At St. Paul’s we believe that we are all continually striving to learn and understand our faith and our relationship with God more fully. Formal education of our children on Sundays uses a variety of curricula, including the Catechesis of the Good Shepherd for toddlers and preschoolers. High school and middle school youth groups meet regularly during the church year. Adult education takes place through study groups, adult forums, and groups for men and women.
Nursery care is available during services for children aged two months and up. Nursery volunteers provide a caring, safe environment for our youngest members.

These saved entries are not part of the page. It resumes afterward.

Within ML-RPBE, the (010) surface of ZrVB2 (space group Amm2) is found to have an OH adsorption energy (RPBE) of -1.9 eV. The (100) face of Ga3ZrZn4 (space group No. 221) was studied in ML-r2SCAN meta-GGA, where its ΔE_O* (r2SCAN) equals -0.8 eV. The (11-20) face of GaAl2GeSiAs3 (space group No. 160) was studied in ML-RPBE, where its RPBE ΔE_ads(*O) equals -0.4 eV. Within an ML model of the study of adsorption in HSE06 (starting from r2SCAN's structures), the (001) surface of V12CoGa3 (space group Pmmm) is found to have an energy of sulfur adsorption with the Heyd–Scuseria–Ernzerhof (HSE06) functional of -3.6 eV. The (010) surface of Ag2Cd (space group Cmcm) was studied in ML-RPBE, where its OOH adsorption energy (RPBE) equals 3.8 eV. The (110) surface of TbPdGa2 (space group Cmcm) was studied in an ML model of the study of adsorption in HSE06 (starting from r2SCAN's structures), where its energy of fluorine adsorption with the Heyd–Scuseria–Ernzerhof (HSE06) functional equals -2.0 eV. Within ML-RPBE, the (001) surface of La2TbSb2As4 (space group C2/m) is found to have a RPBE ΔE_ads(*O) of 0.0 eV. Within ML-RPBE, the (111) surface of La3CoAl2O9 (space group P-4) is found to have an OH adsorption energy (RPBE) of 0.3 eV.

ML-r²SCAN predicts that the (211) surface of Mg3NbO4 (space group I-43m) has an ionization potential (IP) of 2.94 eV.

ML-r²SCAN predicts that the (12̄0) surface of K₄NaLiP₁₈ (space group #1) has an ionization potential (IP) of 4.33 eV.

ML-r²SCAN+rVV10 gives the (001) surface of Hg₅Ge₃S₄O₄ (space group #4) an ionization potential (IP) of 6.22 eV.

ML-r²SCAN predicts that the (101) surface of Ga₃SnGeN₃ (space group #6) has an ionization potential (IP) of 4.90 eV.

ML-r²SCAN+rVV10 predicts that the (100) surface of ordered Mg₀.₅Zn₀.₅Te (space group #55) has an ionization potential (IP) of 5.83 eV.

ML-r²SCAN+rVV10 predicts that the (342) surface of ZnSO₃·5H₂O (space group #1) has an ionization potential (IP) of 6.52 eV.

ML-r²SCAN+D4 predicts that the (101) surface of CaSiO2(OH)2 (space group C2) has an ionization potential (IP) of 6.38 eV.

ML-r²SCAN gives the (010) surface of ordered Sc₀.₅Ga₀.₅N (space group #26) an ionization potential (IP) of 4.50 eV.

ML-r²SCAN+rVV10 gives the (110) surface of stannite-type Ag₂ZnSnS₄ an ionization potential (IP) of 6.08 eV.

ML-r²SCAN+rVV10 gives the (0001) surface of Ba₇Sr₃V₈Se₃₃ (space group #162) an ionization potential (IP) of 4.98 eV.

ML-r²SCAN predicts that the (0001) surface of AgSmO₂ (space group #166) (remark: 4f levels left out) has an ionization potential (IP) of 4.44 eV.

ML-r²SCAN predicts that the (001) surface of KCeGeS₄ (space group #4) has an ionization potential (IP) of 3.11 eV.

ML-r²SCAN predicts that the (001) surface of LiB₂H₇ (space group #91) has an ionization potential (IP) of 7.78 eV.

ML-r²SCAN predicts that the (110) surface of Sr2ZnMoO6 (space group Fm-3m) has an ionization potential (IP) of 5.93 eV.

ML-r²SCAN+rVV10 gives the (011) surface of K₄Rb₂Y₃Pu₃Te₁₂ (space group #11) an ionization potential (IP) of 3.84 eV.

ML-r²SCAN predicts that the (100) surface of BaTiO3 (space group Pbcm) has an ionization potential (IP) of 5.60 eV.

ML-r²SCAN predicts that the (110) surface of K₅LiIn₂NHS₅ (space group #9) has an ionization potential (IP) of 4.17 eV.

ML-r²SCAN+rVV10 predicts that the (010) surface of CaP2O6 (space group C2/c) has an ionization potential (IP) of 8.49 eV.

ML-r²SCAN predicts that the (10-10) surface of TeO3 (space group P31m) has an ionization potential (IP) of 8.56 eV.

ML-r²SCAN+rVV10 predicts that the (110) surface of KAuH₃ (space group #139) has an ionization potential (IP) of 5.01 eV.

ML-r²SCAN+rVV10 gives the (211) surface of CaSe2 (space group I4/mcm) an ionization potential (IP) of 4.57 eV.

ML-r²SCAN+U gives the (101) surface of TlScO₂ (space group #59) an ionization potential (IP) of 4.78 eV.

ML-r²SCAN predicts that the (100) surface of NaAg₃HfS₄ (space group #215) has an ionization potential (IP) of 4.38 eV.

ML-r²SCAN+rVV10 predicts that the (101) surface of LaNd₃Te₆ (space group #11) (remark: 4f levels left out) has an ionization potential (IP) of 5.29 eV.

ML-r²SCAN predicts that the (100) surface of Sc4Nb3Zn6In5N18 (space group P21) has an ionization potential (IP) of 5.05 eV.

ML-r²SCAN+rVV10 gives the (104̄) surface of ordered TlSbSe₀.₅Te₁.₅ (space group #2) an ionization potential (IP) of 4.73 eV.

ML-r²SCAN predicts that the (103) surface of BaAg₂S₂ (space group #141) has an ionization potential (IP) of 4.90 eV.

ML-r²SCAN gives the (010) surface of CaS (space group #8) an ionization potential (IP) of 4.99 eV.

ML-r²SCAN predicts that the (010) surface of Si₃O₃N₂ (space group #46) has an ionization potential (IP) of 7.04 eV.

ML-r²SCAN predicts that the (100) surface of ZrVN₃ (space group #62) has an ionization potential (IP) of 5.90 eV.

ML-r²SCAN predicts that the (10-10) surface of LaSiO3F (space group P-62c) has an ionization potential (IP) of 6.00 eV.

ML-r²SCAN+rVV10 gives the (001) surface of LiSmSe₂ (space group #14) (remark: 4f levels left out) an ionization potential (IP) of 5.54 eV.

compound  space group  method  Δn at 589 nm
LiIrHCO$_3$  #62  ML-r2SCAN shifted to the HSE06 gap + spin-orbit coupling  0.6
In2 Mn1 S3 Se1  #1  ML-r2SCAN shifted to the HSE06 gap  0.05
C17H16Cl3N3O  P-1  ML-r2SCAN+rVV10 shifted to the HSE06 gap  0.4
Cl6 K1 Mg1 Y1  #163  ML-r2SCAN+rVV10 shifted to the HSE06 gap  0.019
Mo2 O6 Te1  #38  ML-r2SCAN+U shifted to the HSE06 gap  0.7
Ba1 Ge1 O5 Sn1  #15  ML-r2SCAN shifted to the HSE06 gap  0.04
Cu1 Ge1 La3 S9 Sn1  #194  ML-r2SCAN shifted to the HSE06 gap  0.05
RbLu3MoO8  Pbcm  ML-r2SCAN shifted to the HSE06 gap  0.03
BaPtS3  C2/m  ML-r2SCAN shifted to the HSE06 gap  0.6
H4 K1 Li1 Mo2 N2 O6  #4  ML-r2SCAN shifted to the HSE06 gap  0.06
B6N6H10  C2/c  ML-r2SCAN+rVV10 shifted to the HSE06 gap  0.17
PrGaO3  R-3c  ML-r2SCAN shifted to the HSE06 gap  0.05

Infants and toddlers typically join their families in the sanctuary for the Eucharist.
Catechesis of the Good Shepherd (CGS) is a Montessori-based curriculum that provides a peaceful place for our preschool- and kindergarten-age children to worship. The curriculum allows the children to play individually and quietly, getting to know God in their own way. Often through religious play, children discover their own way to Jesus. Setting up an altar or acting out the story of the Good Shepherd with a wooden sheepfold are examples of this play. To learn more about Catechesis of the Good Shepherd, visit the Diocesan CGS page or the CGS site of the Episcopal Church USA. This article by Sarah Puryear in The Living Church magazine illustrates the benefits of CGS for young children.
Kairos (grades 1-5)
St. Paul’s has a thriving elementary-age population, and our Kairos Sunday School program takes full advantage of the children’s enthusiasm and energy. On a typical Sunday, children gather in the parish hall rejoicing with music, then divide for age-appropriate discussion. In smaller groups, the children share a seasonal prayer and a short lesson. Children are brought into the church in time to join their parents for the Eucharist.
The middle school youth group aims to help middle schoolers find their own ways of participating in the St. Paul’s community, and to nurture supportive peer and adult relationships within that community. We offer opportunities for personal reflection, spiritual formation and service to the church and community, and social gatherings to affirm and encourage growing independence. We meet monthly during the program year for discussions of current events and Bible stories; participate in community service activities such as Cradles to Crayons and Special Olympics; and gather for fun events like our annual lock-in, trampoline park outing, or trips to Kimball Farms for ice cream and games.
The high school youth group meets monthly for fellowship and discussion. Activities have included movie nights, an annual cookie-baking night to make cookie plates for our caroling night, and our annual Youth Sunday on Mother’s Day, when the high school and middle school youth take over the Sunday service as readers, musicians, Eucharistic ministers, and more. Confirmation classes, for baptized members in ninth grade and above, are held under the auspices of the rector and the youth group. The high school youth group also has an ongoing relationship with Appalachia Service Project for week-long summer mission trips.
Adult education is available throughout the year, through group study, fellowship and outreach opportunities, and formal and informal instruction. Bible study and adult forums are the most common forms of education for adult members. We also have a parish lending library, with more than 600 volumes of Biblical commentary, spirituality, fiction, children’s literature, and more.